PROBLEM TO WORK ON | Extract exactly and only the lines of the data below, starting at the line with "A: The calculated energy band gap is 0.22 eV." and stopping after the final line.

(Saved entries)
◇ ◇ ◇ ◇ ◇ ◇ ◇
DFT results

Q: What does DFT-HSE06 give for ordered Mg0.2Zn0.8S in I-4m2?
A: The calculated energy band gap is 3.53 eV.

Task: estimate the DFT (LDA) result for CdS in R3m.
Answer: calculated energy band gap 0.84 eV
As measured, CdS (hexagonal, P63mc) has a band gap of 2.42 eV.

Q: What does DFT-HSE06 give for Sn3ZnSSe3 in R3m?
A: The calculated energy band gap is 0.00 eV.

Task: estimate the vdW-DF-cx result for Ba4PBiO in I4mm.
Answer: calculated energy band gap 0.75 eV

Q: What does TPSS give for Hg3PbS4 in P-43m?
A: The calculated energy band gap is 0.72 eV.

Q: What does DD-r²SCANH give for Cs2PdTe2 in Immm?
A: The calculated energy band gap is 1.64 eV.

Q: What does M05-2X give for Ca4AsBiO in I4mm?
A: The calculated energy band gap is 4.40 eV.

Q: What does RS-DDH give for NaMgBN2 in I-4m2?
A: The calculated energy band gap is 4.41 eV.

Task: estimate the DFT-HSE06 result for Sc2TiSe4 in Cmmm.
Answer: calculated energy band gap 0.00 eV

Q: What does DFT-HSE06 give for ThSi2-type YSi2 in I4_1/amd (-1.5% uniaxial strain along [100])?
A: The calculated energy band gap is 0.00 eV.
As measured, unstrained YSi2 (phase not stated) has a band gap of 0 eV (metallic, no gap).

Task: estimate the DFT-HSE06 result for CsAcS2 in R-3m.
Answer: calculated energy band gap 3.59 eV

Q: What does DFT-PBEsol give for Ta2ZrSi3C6 in P3m1?
A: The calculated energy band gap is 0.00 eV.

Q: What does HISS give for PbRuTeO6 in P312 (-2% biaxial strain in the (0001) plane)?
A: The calculated energy band gap is 2.83 eV.

Task: estimate the DFT-r2SCAN result for CuGa2AsTe2 in I-4m2.
Answer: calculated energy band gap 0.34 eV

Q: What does HSE06+D3 give for fluorite-type BaBr2 in Fm-3m?
A: The calculated energy band gap is 5.78 eV.

Task: estimate the PBEsol+D3 result for InAl2P3 in I-4m2 (+2% biaxial strain in the (001) plane, other dimensions held).
Answer: calculated energy band gap 1.54 eV

Task: estimate the DFT-PBEsol result for LiIrS2 in R-3m.
Answer: calculated energy band gap 0.99 eV

Task: estimate the DFT-r2SCAN result for MgGeN2 in I-42d (at 3 GPa).
Answer: calculated energy band gap 3.29 eV
When MgGeN2 (Pna21) is measured, the band gap is 4.28 eV (film, optical transmittance).

Q: What does r²SCANh give for ordered In0.4Ga0.6Sb in I-4m2?
A: The calculated energy band gap is 0.59 eV.
In the lab, In0.4Ga0.6Sb (alloy, F-43m) shows a band gap of 0.4 eV (polycrystal, 300 K, electrical and optical).

Q: What does mTASK give for BeCd4S5 in I-4 (at 2 GPa)?
A: The calculated energy band gap is 3.47 eV.

Task: estimate the HSE06+D3(BJ) result for HfZrTiTeSe5 in P1 (on the lattice of HfZrTiTeS5).
Answer: calculated energy band gap 0.00 eV

Task: estimate the DD-RSH-CAM result for post-perovskite MgGeO3 in Cmcm (+2% biaxial strain in the (010) plane).
Answer: calculated energy band gap 5.97 eV
Measurements on unstrained MgGeO3 (Pbca) find an optical gap of 5.68 eV (polycrystal, 295 K, diffuse reflectance).

Q: What does DFT-HSE06 give for cubic ZnO2 (+3% biaxial strain in the (001) plane)?
A: The calculated energy band gap is 4.25 eV.
Measurements on ZnO2 (Pa-3) find a band gap of 4.5 eV (nanostructure, optical measurement).

Task: estimate the MS-PBEl result for ordered Ta2W0.5Mo0.5 in P4/mmm.
Answer: calculated energy band gap 0.00 eV

Q: What does DFT-HSE06 give for GeSi3C3Sn in Cm (+1% biaxial strain in the (010) plane, other dimensions held)?
A: The calculated energy band gap is 0.66 eV.

Task: estimate the DFT-PBEsol result for antifluorite Li2Te in Fm-3m.
Answer: calculated energy band gap 2.34 eV

Q: What does DFT-PBEsol give for ordered Ga0.5Al0.5P0.5Sb0.5 in Pmm2?
A: The calculated energy band gap is 0.22 eV.

Q: What does evGW0@r²SCAN give for MgBe2ZnS4 in P-42m (+2% biaxial strain in the (001) plane)?
A: The calculated energy band gap is 4.94 eV.

Task: estimate the AM05 result for YSn3Sb4 in Pm-3m.
Answer: calculated energy band gap 0.00 eV

Q: What does DD-r²SCANH give for ordered Mg0.75Hg0.25O in C2/m?
A: The calculated energy band gap is 3.30 eV.

Q: What does DFT-HSE06 give for LuCd2 in P6/mmm?
A: The calculated energy band gap is 0.00 eV.

Task: estimate the r²SCAN+SOC result for ZrAgGa2 in P4/mmm (at 1.5 GPa).
Answer: calculated energy band gap 0.00 eV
◇ ◇ ◇ ◇ ◇ ◇ ◇
RESPONSE TO THE EXERCISE |
A: The calculated energy band gap is 0.22 eV.

Q: What does evGW0@r²SCAN give for MgBe2ZnS4 in P-42m (+2% biaxial strain in the (001) plane)?
A: The calculated energy band gap is 4.94 eV.

Task: estimate the AM05 result for YSn3Sb4 in Pm-3m.
Answer: calculated energy band gap 0.00 eV

Q: What does DD-r²SCANH give for ordered Mg0.75Hg0.25O in C2/m?
A: The calculated energy band gap is 3.30 eV.

Q: What does DFT-HSE06 give for LuCd2 in P6/mmm?
A: The calculated energy band gap is 0.00 eV.

Task: estimate the r²SCAN+SOC result for ZrAgGa2 in P4/mmm (at 1.5 GPa).
Answer: calculated energy band gap 0.00 eV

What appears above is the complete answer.